Association Rules - Computational Procedures and Terminology
Statistica Association Rules is an implementation of the powerful a priori algorithm (see Agrawal and Swami, 1993; Agrawal and Srikant, 1994; Han and Lakshmanan, 2001; see also Witten and Frank, 2000); this algorithm, and the types of data that can be analyzed using this algorithm in Statistica are described below.
- Categorical Variables, Multiple Response Variables, Multiple Dichotomies
- Statistica Association Rules supports all common types of variables or formats in which categories, items, or transactions (e.g., information regarding purchases of consumer items) are typically recorded.
- Categorical or class variables
- Categorical variables are single variables that contain codes or text values to denote distinct classes; for example, a variable Gender would have the categories Male and Female.
- Multiple response variables
- Multiple response variables usually consist of multiple variables (i.e., a list of variables) that can contain, for each observations, codes or text values describing a single "dimension" or transaction. A good example of a multiple response variable would be if a vendor recorded the purchases made by a customer in a single record, where each record could contain one or more items purchased, in arbitrary order. This is a typical format in which customer transaction data would be kept. This type of data format is also discussed in great detail in the context of Basic Statistics (see Multiple Responses/Dichotomies - Multiple Response Variables).
- Multiple dichotomies
- In this data format, each variable would represent one item or category, and the dichotomous data in each variable would indicate whether or not the respective item or category applies to the respective case. For example, suppose a vendor created a data spreadsheet where each column represented one of the products available for purchase. Each transaction (row of the data spreadsheet) would record whether or not the respective customer did or did not purchase that product, i.e., whether or not the respective transaction involved each item. This type of data format is also discussed in great detail in the context of Basic Statistics (see Multiple Responses/Dichotomies - Multiple Dichotomies).
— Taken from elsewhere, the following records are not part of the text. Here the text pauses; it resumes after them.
Relaxed surfaces of CaPb3Te4 (Pm-3m)

Miller indices refer to the conventional cell with roughly a = 6.4 Å. A slab's termination, or an adsorbate's site, needn't be the most stable one. Unless it was free, the lattice is the bulk crystal's, which may come from another functional.

A (100) slab (2 Ca, 6 Pb and 8 Te atoms), relaxed in r2SCAN+rVV10 with the first 8 atoms held:
16
Lattice="6.4646 0 0 0 6.4646 0 0 0 24.7168" pbc="T T F"
Ca 0 0 10.742
Te 3.232 0 10.742
Te 0 3.232 10.742
Pb 3.232 3.232 10.742
Te 0 0 13.975
Pb 3.232 0 13.975
Pb 0 3.232 13.975
Te 3.232 3.232 13.975
Te 0 0 7.611
Te 3.232 3.232 7.55
Pb 3.232 0 7.665
Pb 0 3.232 7.665
Ca 0 0 17.051
Pb 3.232 3.232 17.056
Te 3.232 0 17.205
Te 0 3.232 17.205

A (110) slab (3 Ca, 9 Pb and 12 Te atoms), relaxed in r2SCAN+rVV10:
24
Lattice="6.4646 0 0 0 9.1423 0 0 0 28.7334" pbc="T T F"
Te 0 6.668 7.569
Pb 3.232 6.804 7.783
Te 3.232 0.06 9.68
Pb 0 8.871 9.654
Te 3.232 4.553 9.793
Ca 0 4.736 9.971
Pb 3.232 6.91 11.928
Te 0 2.327 12.074
Te 0 6.997 12.095
Pb 3.232 2.285 12.167
Te 3.232 0.034 14.367
Ca 0 0.121 14.367
Pb 0 4.48 14.367
Te 3.232 4.643 14.367
Pb 3.232 2.285 16.566
Te 0 6.997 16.638
Te 0 2.327 16.66
Pb 3.232 6.91 16.805
Ca 0 4.736 18.762
Te 3.232 4.553 18.94
Te 3.232 0.06 19.054
Pb 0 8.871 19.079
Pb 3.232 6.804 20.95
Te 0 6.668 21.165

A (310) slab (5 Ca, 15 Pb and 20 Te atoms), relaxed in r2SCAN+rVV10 with the first 20 atoms held:
40
Lattice="6.4646 0 0 0 20.4427 0 0 0 27.2856" pbc="T T F"
Te 0 9.199 11.599
Pb 3.232 9.199 11.599
Te 0 19.421 11.599
Pb 3.232 19.421 11.599
Pb 0 6.133 12.621
Te 3.232 6.133 12.621
Ca 0 16.354 12.621
Te 3.232 16.354 12.621
Te 0 3.066 13.643
Pb 3.232 3.066 13.643
Te 0 13.288 13.643
Pb 3.232 13.288 13.643
Pb 0 0 14.665
Te 3.232 0 14.665
Ca 0 10.221 14.665
Te 3.232 10.221 14.665
Te 0 7.155 15.687
Pb 3.232 7.155 15.687
Te 0 17.376 15.687
Pb 3.232 17.376 15.687
Te 0 1.126 7.646
Pb 3.232 0.956 7.789
Te 3.232 18.454 8.545
Pb 0 18.626 8.609
Te 0 15.379 9.649
Pb 3.232 15.326 9.749
Ca 0 1.895 10.606
Te 3.232 2.091 10.592
Te 3.232 12.283 10.626
Pb 0 12.4 10.718
Ca 0 4.075 16.543
Te 3.232 4.125 16.739
Te 3.232 14.351 16.852
Pb 0 14.601 17.031
Pb 3.232 1.106 17.519
Te 0 1.119 17.7
Ca 0 18.497 18.58
Te 3.232 18.511 18.723
Pb 3.232 15.632 19.601
Te 0 15.677 19.856

A (210) slab (4 Ca, 12 Pb and 16 Te atoms), relaxed in r2SCAN+rVV10 with the first 16 atoms held:
32
Lattice="6.4646 0 0 0 14.4552 0 0 0 25.1386" pbc="T T F"
Te 0 5.782 10.401
Pb 3.232 5.782 10.401
Pb 0 13.01 10.401
Te 3.232 13.01 10.401
Ca 0 2.891 11.847
Te 3.232 2.891 11.847
Te 0 10.119 11.847
Pb 3.232 10.119 11.847
Te 0 0 13.292
Pb 3.232 0 13.292
Pb 0 7.228 13.292
Te 3.232 7.228 13.292
Te 0 4.337 14.738
Pb 3.232 4.337 14.738
Ca 0 11.564 14.738
Te 3.232 11.564 14.738
Te 3.232 4.456 7.55
Te 0 11.517 7.63
Pb 0 4.254 7.738
Pb 3.232 11.46 7.78
Te 0 1.533 9
Pb 3.232 1.742 8.995
Te 3.232 8.67 8.967
Ca 0 8.813 9.082
Pb 3.232 8.419 16.132
Te 0 8.687 16.143
Pb 0 1.107 16.161
Te 3.232 1.407 16.203
Ca 0 5.913 17.306
Pb 3.232 13.051 17.37
Te 3.232 5.694 17.611
Te 0 12.89 17.564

- Association Rules: If Body then Head
- The a priori algorithm attempts to derive from the data association rules of the form: If "Body" then "Head," where Body and Head stand for simple codes or text values (items), or the conjunction of codes and text values (items; e.g., if (Car=Porsche and Age<20) then (Risk=High and Insurance=High); here the logical conjunction before the then would be the Body, and the logical conjunction following the then would be the Head of the association rule).
- Initial Pass Through the Data: The Support Value
- First, Statistica scans all variables to determine the unique codes or text values (items) found in the variables selected for the analysis. In this initial pass, the relative frequencies with which the individual codes or text values occur in each transaction is also computed. The probability that a transaction contains a particular code or text value is called Support; the Support value is also computed in consecutive passes through the data, as the joint probability (relative frequency of co-occurrence) of pairs, triplets, etc. of codes or text values (items), i.e., separately for the Body and Head of each association rule.
- Second Pass Through the Data: The Confidence Value; Correlation Value
- After the initial pass through the data, all items with a support value greater than some predefined minimum support value are "remembered" for subsequent passes through the data: Specifically, Statistica computes the conditional probabilities for all pairs of codes or text values that have support values greater than the minimum support value. This conditional probability - that an observation (transaction) that contains a code or text value X also contains a code or text value Y - is called the Confidence Value. In general (in later passes through the data) the confidence value denotes the conditional probability of the Head of the association rule, given the Body of the association rule.
In addition, Statistica computes the support value for each pair of codes or text values, and a Correlation value based on the support values. The correlation value for a pair of codes or text values {X, Y} is computed as the support value for that pair, divided by the square root of the product of the support values for X and Y. The program will retain after the second pass through the data those pairs of codes or text values that 1) have a confidence value that is greater than some user-defined minimum confidence value, 2) have a support value that is greater than some user-defined minimum support value, and 3) have a correlation value that is greater than some minimum correlation value.
- Subsequent Passes Through The Data: Maximum Item Size in Body, Head
- Statistica continues scanning the data in subsequent steps, computing support, confidence, and correlation values for pairs of codes or text values (associations between single codes or text values), triplets of codes or text values, and so on. To reiterate, in general, at each iteration the program derives association rules of the general form if "Body" then "Head", where Body and Head stand for simple codes or text values (items), or the conjunction of codes and text values (items).
Unless the process stops because no further associations can be found that satisfy the minimum support, confidence, and correlation conditions, the process could continue to build very complex association rules (e.g., if X1 and X2 .. and X20 then Y1 and Y2 ... and Y20). To avoid excessive complexity, additionally, the user can specify the maximum number of codes or text values (items) in the Body and Head of the association rules; this value is referred to as the maximum item set size in the Body and Head of an association rule.